Plumes of Praise Rise From FDA Proposal

E-cigarette makers, analysts largely praise tobacco regulation moves

Published in Tobacco E-News

By  Mitch Morrison, Vice President & Group Editor
Melissa Vonder Haar, Tobacco Editor

WASHINGTON -- Fear and dread built on months of anticipation and speculation gave way Thursday to cautious relief.

When the U.S. Food and Drug Administration issued its long-awaited plan to officially take oversight of other tobacco products (OTP), including cigars, pipe tobacco and electronic cigarettes, the governmental body did not announce the ban of flavored cigars or propose growth-killing restrictions on the ascendant e-cigarette industry.

Rather, say industry analysts and tobacco makers, the FDA affected a delicate balance that ensures continued growth in electronic nicotine devices (END) while providing sensible harm-reduction barriers aimed at curbing nicotine consumption among our nation’s youth.

“Our quick take,” Wells Fargo tobacco analyst Bonnie Herzog said Thursday morning, “is that they (the proposed rules) are broadly as expected and not as restrictive as some had feared.”

She added, “They increase the barriers to entry for existing manufacturers, which is positive.

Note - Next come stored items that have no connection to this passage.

[PBE+D3(BJ)] cubic InTe (Fm-3m, #225): volumetric mass density = 6.802 g cm⁻³, average nearest-neighbor distance = 3.093 angstrom, a-axis length = 6.186 angstrom, smallest separation between any indium atom and another atom = 3.093 angstrom; vs experiment: a = 6.154 Å (NaCl type, metastable, retained from high pressure, X-ray powder diffraction); InTe (I4/mcm): density = 6.29 g/cm³ (298 K)
[DFT-LDA] cubic K₂O (Fm-3m, #225): volumetric mass density = 2.626 g cm⁻³, average nearest-neighbor distance = 2.684 angstrom, a-axis length = 6.200 angstrom, mean distance d_avg of the 8 nearest atoms from the O site = 2.684 angstrom; vs experiment: density = 2.32 g/cm³ (cubic, 293 K, listed as specific gravity), a = 6.436 Å (anti-fluorite, 298 K)
[DFT (PBE)] cubic Pt₂AuSn (Fm-3m, #225): volumetric mass density = 16.66 g cm⁻³, average nearest-neighbor distance = 2.838 angstrom, a-axis length = 6.553 angstrom, mean distance d_avg of the 8 nearest atoms from the Pt site = 2.838 angstrom
[DFT (PBE)] hexagonal Au₂In (P6₃/mmc, #194): volumetric mass density = 14.29 g cm⁻³, average nearest-neighbor distance = 2.834 angstrom, a-axis length = 4.850 angstrom, cell length c = 5.804 angstrom, average distance from the Au site to its first coordination shell = 3.071 angstrom
[DFT (PBEsol)] monoclinic Al₅Co₂MnPtCu (Pm, #6): volumetric mass density = 7.609 g cm⁻³, average nearest-neighbor distance = 2.481 angstrom, a-axis length = 6.484 angstrom, b = 2.873 angstrom, cell length c = 6.638 angstrom, β (conventional cell) = 91.70 °
[DFT (PBEsol)] KS3Cl (R3m): volumetric mass density = 2.029 g cm⁻³, average nearest-neighbor distance = 2.444 angstrom, a-axis length = 7.165 angstrom, cell length c = 9.429 angstrom, average distance from the S site to its first coordination shell = 2.111 angstrom
[r2SCAN meta-GGA] HfMo2N3 (P-3m1): volumetric mass density = 10.78 g cm⁻³, average nearest-neighbor distance = 2.186 angstrom, a-axis length = 3.082 angstrom, cell length c = 7.726 angstrom, mean distance d_avg of the 6 nearest atoms from the Mo site = 2.206 angstrom
[DFT (PBEsol)] trigonal MgAl₂ (P-3m1, #164): volumetric mass density = 2.395 g cm⁻³, average nearest-neighbor distance = 2.871 angstrom, a-axis length = 2.961 angstrom, cell length c = 7.146 angstrom, mean distance d_avg of the 12 nearest atoms from the Mg site = 2.974 angstrom
[DFT-LDA] zinc-blende HgSe (remark: doubtful): volumetric mass density = 8.295 g cm⁻³; vs experiment: density = 8.25 g/cm³ (300 K)
[DFT (PBE)] orthorhombic HfWSi₄ (F222, #22): volumetric mass density = 8.795 g cm⁻³, average nearest-neighbor distance = 2.550 angstrom, a-axis length = 4.822 angstrom, b = 8.586 angstrom, cell length c = 8.658 angstrom, mean distance d_avg of the 14 nearest atoms from the Hf site = 2.896 angstrom
[DFT (PBEsol)] cubic BiF₃ (Pm-3m, #221): volumetric mass density = 4.794 g cm⁻³, average nearest-neighbor distance = 2.258 angstrom, a-axis length = 4.516 angstrom, mean distance d_avg of the 6 nearest atoms from the Bi site = 2.258 angstrom; vs experiment: BiF3 (cubic D03 type, Fm-3m): density = 8.73 g/cm³
[DFT-LDA] orthorhombic CaSnO₃ (Amm2, #38): volumetric mass density = 5.318 g cm⁻³, average nearest-neighbor distance = 2.051 angstrom, a-axis length = 3.980 angstrom, b = 5.618 angstrom, cell length c = 5.776 angstrom, smallest separation between any tin atom and another atom = 1.985 angstrom; vs experiment: CaSnO3 (perovskite type, Pnma): density = 5.572 g/cm³ (X-ray cell volume)
[DFT (PBEsol)] tetragonal SrTiO₃ (P4/mbm, #127): volumetric mass density = 5.166 g cm⁻³, average nearest-neighbor distance = 2.105 angstrom, a-axis length = 5.505 angstrom, cell length c = 3.893 angstrom, mean distance d_avg of the 6 nearest atoms from the Ti site = 1.946 angstrom; vs experiment: SrTiO3 (Pm-3m): density = 5.12 g/cm³ (293 K)
[rev-vdW-DF2] tetragonal Pb₂SSe (P4/nmm, #129): volumetric mass density = 7.809 g cm⁻³, average nearest-neighbor distance = 2.989 angstrom, a-axis length = 4.287 angstrom, cell length c = 12.16 angstrom, mean distance d_avg of the 3 nearest atoms from the Pb site = 3.014 angstrom
[DFT (PBEsol)] trigonal CrTiWN₃ (P-3m1, #164): volumetric mass density = 9.723 g cm⁻³, average nearest-neighbor distance = 2.071 angstrom, a-axis length = 2.909 angstrom, cell length c = 15.18 angstrom, mean distance d_avg of the 6 nearest atoms from the W site = 2.173 angstrom
[DFT (PBEsol)] cubic HfZrMo₄ (F-43m, #216): volumetric mass density = 10.23 g cm⁻³, average nearest-neighbor distance = 2.809 angstrom, a-axis length = 7.514 angstrom, mean distance d_avg of the 6 nearest atoms from the Mo site = 2.657 angstrom
[DFT (PBEsol)] monoclinic InGaSb₂ (Cm, #8), ordering with Cm symmetry, 54% of pairs unlike: volumetric mass density = 5.632 g cm⁻³, average nearest-neighbor distance = 2.702 angstrom, a-axis length = 14.68 angstrom, b = 8.902 angstrom, cell length c = 10.65 angstrom, β (conventional cell) = 133.5 °
[DFT (PBEsol)] Ag3Sn (Pm-3m): volumetric mass density = 10.11 g cm⁻³, average nearest-neighbor distance = 2.950 angstrom, a-axis length = 4.172 angstrom, mean distance d_avg of the 12 nearest atoms from the Sn site = 2.950 angstrom; vs experiment: Ag3Sn (Cu3Ti type (oP8), Pmmn): density = 9.93 g/cm³
[DFT (PBE)] Sc2Pb2CP2 (P-6m2): volumetric mass density = 6.077 g cm⁻³, average nearest-neighbor distance = 2.413 angstrom, a-axis length = 3.950 angstrom, cell length c = 11.70 angstrom, average distance from the Pb site to its first coordination shell = 2.490 angstrom
[DFT (PBEsol)] rhombohedral Li₇TiO₆ (R3, #146): volumetric mass density = 2.580 g cm⁻³, average nearest-neighbor distance = 1.906 angstrom, a-axis length = 5.527 angstrom, cell length c = 14.04 angstrom, mean distance d_avg of the 6 nearest atoms from the Ti site = 1.976 angstrom
[r2SCAN meta-GGA] GeSb2Se4 (I-4m2): volumetric mass density = 5.741 g cm⁻³, average nearest-neighbor distance = 2.818 angstrom, a-axis length = 5.698 angstrom, cell length c = 11.26 angstrom, average distance from the Se site to its first coordination shell = 2.841 angstrom
[DFT (PBEsol)] fluorite-type Al₂Cu: volumetric mass density = 4.137 g cm⁻³, average nearest-neighbor distance = 2.484 angstrom, a-axis length = 5.736 angstrom, mean distance d_avg of the 6 nearest atoms from the Al site = 2.612 angstrom; vs experiment: Al2Cu (θ, I4/mcm): density = 4.36 g/cm³
[DFT (PBEsol)] face-centered cubic W: volumetric mass density = 19.07 g cm⁻³, average nearest-neighbor distance = 2.829 angstrom, a-axis length = 4.001 angstrom, mean distance d_avg of the 12 nearest atoms from the W site = 2.829 angstrom; vs experiment: W (bcc, Im-3m): density = 19.3 g/cm³ (wire); W (cubic close packed, Fm-3m): a = 4.17 Å (film, evaporated on to cold surface)
[DFT (PBEsol)] tetragonal SrMgTi₂O₆ (P4mm, #99): volumetric mass density = 4.167 g cm⁻³, average nearest-neighbor distance = 1.948 angstrom, a-axis length = 5.427 angstrom, cell length c = 4.109 angstrom, mean distance d_avg of the 8 nearest atoms from the Mg site = 2.477 angstrom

However, our main concern remains around e-cig/e-vapor innovation which, if stifled, could dramatically slow down industry growth and conversion from combustible cigs, which would ultimately result in net negative public-health impact. Clearly, this would be in direct opposition of the agency's goal.”

Nik Modi, tobacco analyst at RBC Capital Markets, sees the proposed rules as a win for tobacco’s Big 3—Altria Group, Reynolds American and Lorillard Tobacco, “particularly Lorillard as the FDA did not mention rules on flavors and advertising.”

Modi also pointed to something not raised by the FDA. “We find it interesting this statement does not mention ‘vapor products’ (open systems, e-liquids, tanks, mods). As we have pointed out, … this is currently the fastest-growing category within tobacco.”

E-Cig Makers Stoked

A bevy of manufacturers specializing in electronic cigarettes and vaping products praised the FDA on taking what they considered responsible action.

Greg Doyle, COO of Metro e-cig maker Nicotek, said the FDA’s proposal “clears the air” and opens the door for the e-nicotine industry.

“I would consider the deeming regulations extremely favorable for the END industry as a whole,” he said. “The industry is receiving immeasurable credibility and exposure from a consumer standpoint, which should rapidly increase consumer demand leading to additional opportunities for Nicotek.”

NJOY, the first company to distribute e-cigs nationally via a brick-and-mortal retail network, called the proposed regulations “a critically important milestone.”

“By resisting calls to regulate ahead of—and indeed in opposition to—the science and data, today the FDA has brought NJOY a giant step closer to achieving its corporate mission of obsoleting cigarettes,” said NJOY president and CEO Craig Weiss. “They are encouraging signs that 10 years from now, this date will be remembered as the beginning of the end of the tobacco epidemic.”

Tony Gaines, chief customer office at Logic e-cigarettes, described the FDA’s proposal as “much lighter than expected,” adding, “We at Logic already have this in place, so [it’s] business as usual for a leading brand.”

Deeming Regulations

What the FDA issued Thursday is known as deeming regulations. The public now has 75 days to submit comments and, according to most experts, it could be another two years before the FDA’s final ruling takes effect.